Anah Son of Zibeon and the Hot Springs

A second Anah appears one generation down. "And these are the sons of Zibeon: Aiah and Anah; this is Anah who found the hot springs in the wilderness, as he fed the donkeys of Zibeon his father" (Gen 36:24). UPDV preserves the unusual aside — the only narrative detail attached to any Anah in the chapter — without explanation. The verse is also the closest the text comes to disambiguating: it singles out this Anah as son of Zibeon, distinct from Anah son of Seir.

Anah and Esau's Wife Oholibamah

Anah is named twice as the parent of Esau's wife Oholibamah. "Esau took his wives of the daughters of Canaan: Adah the daughter of Elon the Hittite, and Oholibamah the daughter of Anah, the daughter of Zibeon the Hivite" (Gen 36:2). The line is repeated in the list of Esau's offspring: "And these were the sons of Oholibamah the daughter of Anah, the daughter of Zibeon, Esau's wife: and she bore to Esau Jeush, and Jalam, and Korah" (Gen 36:14).

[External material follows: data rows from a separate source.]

HfCl4 adsorbed on Ru(0001), with a quarter layer of O in hcp hollows (2×2), coverage 0.99 per nm², intact by rev-vdW-DF2 (remark: not checked against measurements) => adsorption energy, negative when adsorption is favourable -2.34 eV
CF4/m-HfO2(-111) (clean surface), intact molecule, surface coverage 0.76 nm^-2 by rev-vdW-DF2//r²SCAN+rVV10 (remark: not checked against measurements) => adsorption energy, negative when adsorption is favourable -0.26 eV
C2H2/α-Al2O3(0001) (clean surface), intact molecule, surface coverage 0.73 nm^-2 by r²SCAN+rVV10 => adsorption energy, negative when adsorption is favourable -1.08 eV
SiMe3(NHSiMe3) adsorbed on amorphous Si2N2O with 1.7 NH2, 3.4 OH and 3.4 NH per nm², intact molecule, surface coverage 0.85 nm^-2 by rev-vdW-DF2//r²SCAN+rVV10 (remark: not checked against measurements; one small patch, and a learned potential made the glass; the surface is metastable, as it has a lower form) => adsorption energy, negative when adsorption is favourable -0.79 eV
Pt(MeCp)Me3 adsorbed on a free monolayer of MoS2, with one top S in 16 missing, intact molecule, surface coverage 0.72 nm^-2 by HSE06-D3//r²SCAN+rVV10 (remark: not checked against measurements; a bond of the surface opens) => adsorption energy, negative when adsorption is favourable -0.95 eV
AsH3 adsorbed on α-quartz SiO2(0001) with 9.7 geminal silanols per nm², coverage 0.70 per nm², intact by HSE06-D3//r²SCAN+rVV10 (remark: the same calculation in r2SCAN+rVV10 missed its lab check) => adsorption energy, negative when adsorption is favourable -0.27 eV
CF adsorbed on bare C54-TiSi2(001), coverage 0.64 per nm², intact by optB88-vdW (remark: not checked against measurements; the thin slab distorts; the surface is metastable, as it has a lower form; at best metastable, as a reacted form is lower in r2SCAN+rVV10) => adsorption energy, negative when adsorption is favourable -5.12 eV
SiH3N(CH3)2 adsorbed on Si-terminated ZrSi2(021) (axes c < a < b) by rev-vdW-DF2 (remark: this method missed its lab check) => surface binding energy of the adsorbate, Eb (negative if bound) -1.17 eV, energy of formation from CH4(g), NH3(g), SiH4(g) and H2(g) 0.45 eV
CH3CHCHC(CH3)O adsorbed on Al/Rh-terminated RhAl(110) by r²SCAN+rVV10//rev-vdW-DF2 (remark: the same calculation in rev-vdW-DF2 missed its lab check) => surface binding energy of the adsorbate, Eb (negative if bound) -1.94 eV, formation energy taking CH4(g), H2O(g) and H2(g) as reference states 4.14 eV
CH3 adsorbed on Si-terminated t-WSi2(112) by rev-vdW-DF2 (remark: this method missed its lab check) => surface binding energy of the adsorbate, Eb (negative if bound) -2.90 eV, formation energy ΔEf with respect to gaseous CH4 and H2 -0.44 eV
C2H6(ads) on the mixed Mo–Si termination of tetragonal MoSi2(110) by rev-vdW-DF2 (remark: this method missed its lab check) => surface binding energy of the adsorbate, Eb (negative if bound) -0.37 eV, formation energy ΔEf with respect to gaseous CH4 and H2 0.35 eV
Ta(NtBu)(NEt2)3 adsorbed on Ge(100)-(2×1), with one Cl on each dimer atom, intact molecule, surface coverage 0.39 nm^-2 by rev-vdW-DF2//r²SCAN+rVV10 (remark: not checked against measurements; the gap nearly closes, so it's sensitive to the cell and method) => adsorption energy, negative when adsorption is favourable -0.72 eV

UPDV reads Anah as "the daughter of Zibeon" in both verses, even though the parallel material in Gen 36:24 names Anah as a son of Zibeon. The feminine form has been treated as a copyist's slip for "son"; the UPDV text itself does not resolve it.

Identification with Beeri

Esau's earlier marriage notice gives a different name for the father-in-law: "And when Esau was forty years old he took as wife Judith the daughter of Beeri the Hittite, and Basemath the daughter of Elon the Hittite" (Gen 26:34). This Beeri has been equated with Anah. The identification is harmonizing — the UPDV text does not state it — and the wives' names differ as well (Judith and Basemath here, Adah and Oholibamah in Gen 36:2). Readers should treat the link as a proposal rather than a statement of the text.